Mr Hill estimated all grazing property market districts in Queensland’s north and northwest were equal to or well above the previous cycle peak in 2008.

“The average market hectare rate is trading at a factor of 1.5 times (or 150 per cent) the value rates of the cycle peak in 2008-09.” Mr Hill said.

“In April, the smaller-scale forest grazing operation, Day Dawn, 70km west of Charters Towers, sold under the hammer for almost $3.7 million or $864/ha,” Mr Hill said.

“A month earlier that 4267ha highly-improved breeding or backgrounding operation had been expected to sell for around $2 million.”

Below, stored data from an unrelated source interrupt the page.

First-principles data

Within WC, UCoGa5 (#123) is found to have an electronic DOS in a window of about ±0.2 eV centered on the Fermi energy of 0.653 states/eV per atom.
Fe5Ga (#123) (on the lattice of Fe5Si) was studied in MS1, where its electronic DOS in a window of about ±0.2 eV centered on the Fermi energy equals 0.655 states/eV per atom, its electron spin polarization in an energy window around E_F equals -3.47 % and its maximum atom-resolved spin moment equals 2.455 μ_B.
Within TPSS, MnLi3Zn4 (#123) (on the lattice of MnAg3Zn4) is found to have an electronic DOS in a window of about ±0.2 eV centered on the Fermi energy of 0.398 states/eV per atom, an electron spin polarization in an energy window around E_F of -22.56 % and a maximum atom-resolved spin moment of 2.946 μ_B.
Within rSCAN, TiCo2IrSi5 (#156) is found to have an electronic DOS in a window of about ±0.2 eV centered on the Fermi energy of 0.489 states/eV per atom.
Within r2SCAN, WPt2Ni2 (#12) is found to have an electronic DOS in a window of about ±0.2 eV centered on the Fermi energy of 0.730 states/eV per atom.
AuCuFe2O4 (#187) was studied in LDA, where its electronic DOS in a window of about ±0.2 eV centered on the Fermi energy equals 1.187 states/eV per atom, its electron spin polarization in an energy window around E_F equals -19.78 % and its maximum atom-resolved spin moment equals 3.117 μ_B.
Within N12, ScTaCo4Ga2 (P-6m2) is found to have an electronic DOS in a window of about ±0.2 eV centered on the Fermi energy of 1.026 states/eV per atom, an electron spin polarization in an energy window around E_F of -18.96 % and a maximum atom-resolved spin moment of 0.315 μ_B.
Pt7Pd (#225) (+1.5% biaxial strain in the (001) plane) was studied in r2SCAN, where its electronic DOS in a window of about ±0.2 eV centered on the Fermi energy equals 1.844 states/eV per atom, its strain energy per atom equals 4.420 meV/atom and its ⟨σ_∥⟩ (tension positive) equals 2.845 GPa.
TaPd6Zn (P4/mmm) (at 6 GPa) was studied in HSE12s (remark: doubtful), where its electronic DOS in a window of about ±0.2 eV centered on the Fermi energy equals 0.188 states/eV per atom.
IrCoNiSi6 (Imm2) was studied in r2SCAN, where its electronic DOS in a window of about ±0.2 eV centered on the Fermi energy equals 0.235 states/eV per atom.
Within LDA, Hf2TaSe6 (C2/m) is found to have an electronic DOS in a window of about ±0.2 eV centered on the Fermi energy of 0.328 states/eV per atom.
TiCo2Si6 (#164) (-3% biaxial strain in the (11-20) plane) was studied in BLYP, where its electronic DOS in a window of about ±0.2 eV centered on the Fermi energy equals 0.367 states/eV per atom.
NaTiS2 (#164) (at 15 GPa) was studied in HSE06, where its electronic DOS in a window of about ±0.2 eV centered on the Fermi energy equals 0.377 states/eV per atom and its avg. Fermi velocity v_F equals 4.955 10⁵ m/s.
Sn3Te4 (#166) was studied in rev-vdW-DF2, where its electronic DOS in a window of about ±0.2 eV centered on the Fermi energy equals 0.555 states/eV per atom.
Within PBEsol+SOC, TaRh (#65) (remark: doubtful: the average over energy may be far from the value at the Fermi level itself, and can even change the other way) is found to have an electronic DOS in a window of about ±0.2 eV centered on the Fermi energy of 0.829 states/eV per atom.
MnCdAl2 (I4/mmm) (on the lattice of MnGaAl2) was studied in HSE06, where its electronic DOS in a window of about ±0.2 eV centered on the Fermi energy equals 0.443 states/eV per atom, its electron spin polarization in an energy window around E_F equals -30.20 % and its maximum atom-resolved spin moment equals 4.025 μ_B.
Within optB86b-vdW, TiNi2Ga (#123) (+0.8% biaxial strain in the (001) plane) is found to have an electronic DOS in a window of about ±0.2 eV centered on the Fermi energy of 0.830 states/eV per atom and an avg. Fermi velocity v_F of 2.499 10⁵ m/s.
Within rMGGAC, CdAsI (P21/m) (on the lattice of CdSbI) is found to have an electronic DOS in a window of about ±0.2 eV centered on the Fermi energy of 0.118 states/eV per atom.
Within r2SCAN, Mn2PdNi3 (#10) is found to have an electronic DOS in a window of about ±0.2 eV centered on the Fermi energy of 0.513 states/eV per atom, an electron spin polarization in an energy window around E_F of -47.85 % and a maximum atom-resolved spin moment of 3.713 μ_B.
SrAg2Pt (Cmcm) was studied in HSE06, where its electronic DOS in a window of about ±0.2 eV centered on the Fermi energy equals 0.280 states/eV per atom.
As measured, MnPd (CuAuI type, P4/mmm) at ambient pressure has an ordered moment of 4.4 μB (for Mn, 298 K, neutron diffraction). Within OFR2, MnPd (#123) (at 3 GPa) (remark: not the ground state) is found to have an electronic DOS in a window of about ±0.2 eV centered on the Fermi energy of 0.354 states/eV per atom, an avg. Fermi velocity v_F of 6.866 10⁵ m/s, an electron spin polarization in an energy window around E_F of -28.69 % and a maximum atom-resolved spin moment of 3.986 μ_B.
Within AM05, Ti2Ru6C (#225) is found to have an electronic DOS in a window of about ±0.2 eV centered on the Fermi energy of 1.003 states/eV per atom.
Within PBEsol, NiGe (#198) (+2% uniaxial strain along [111]) (remark: doubtful: the average over energy may be far from the value at the Fermi level itself, and can even change the other way) is found to have an electronic DOS in a window of about ±0.2 eV centered on the Fermi energy of 0.418 states/eV per atom.
Ge3Se4 (#12) (+0.8% biaxial strain in the (010) plane) was studied in LDA, where its electronic DOS in a window of about ±0.2 eV centered on the Fermi energy equals 0.370 states/eV per atom.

“More recently, Downs country south of the Flinders Highway from Hughenden to Cloncurry has equaled to and now passed peak 2008-09 values.”

Ruralco Property Rockhampton Agent, Bill Hamilton, said he recently sold two properties for about 20 per cent above expectations.

“The Marlborough district property Lexington was sold for $1.885 million or $2288/ha and a small Wowan district property was sold for close to $6 million or $4202/ha,” Mr Hamilton said.

Jez McNamara said the market peak of 2008-09 had been based on lending and the availability of money.

“Back then, there was a credit crisis and that is why the market collapsed,” Mr Hill said.

“But everything that is happening now is based on actual things, not on inflated prices based on people borrowing when they shouldn’t have been.

“If there were credit issues, or people in trouble, we would have seen more receivership sales in the last five months,” Mr Hill said.

Mr Hill said current buyers were looking for anything that stacked up – cattle returns and capital gains.

“Land is a good investment,” Mr Hill said.

“People are realising with the volatility of the share market, land is not a risk. It actually appreciates.”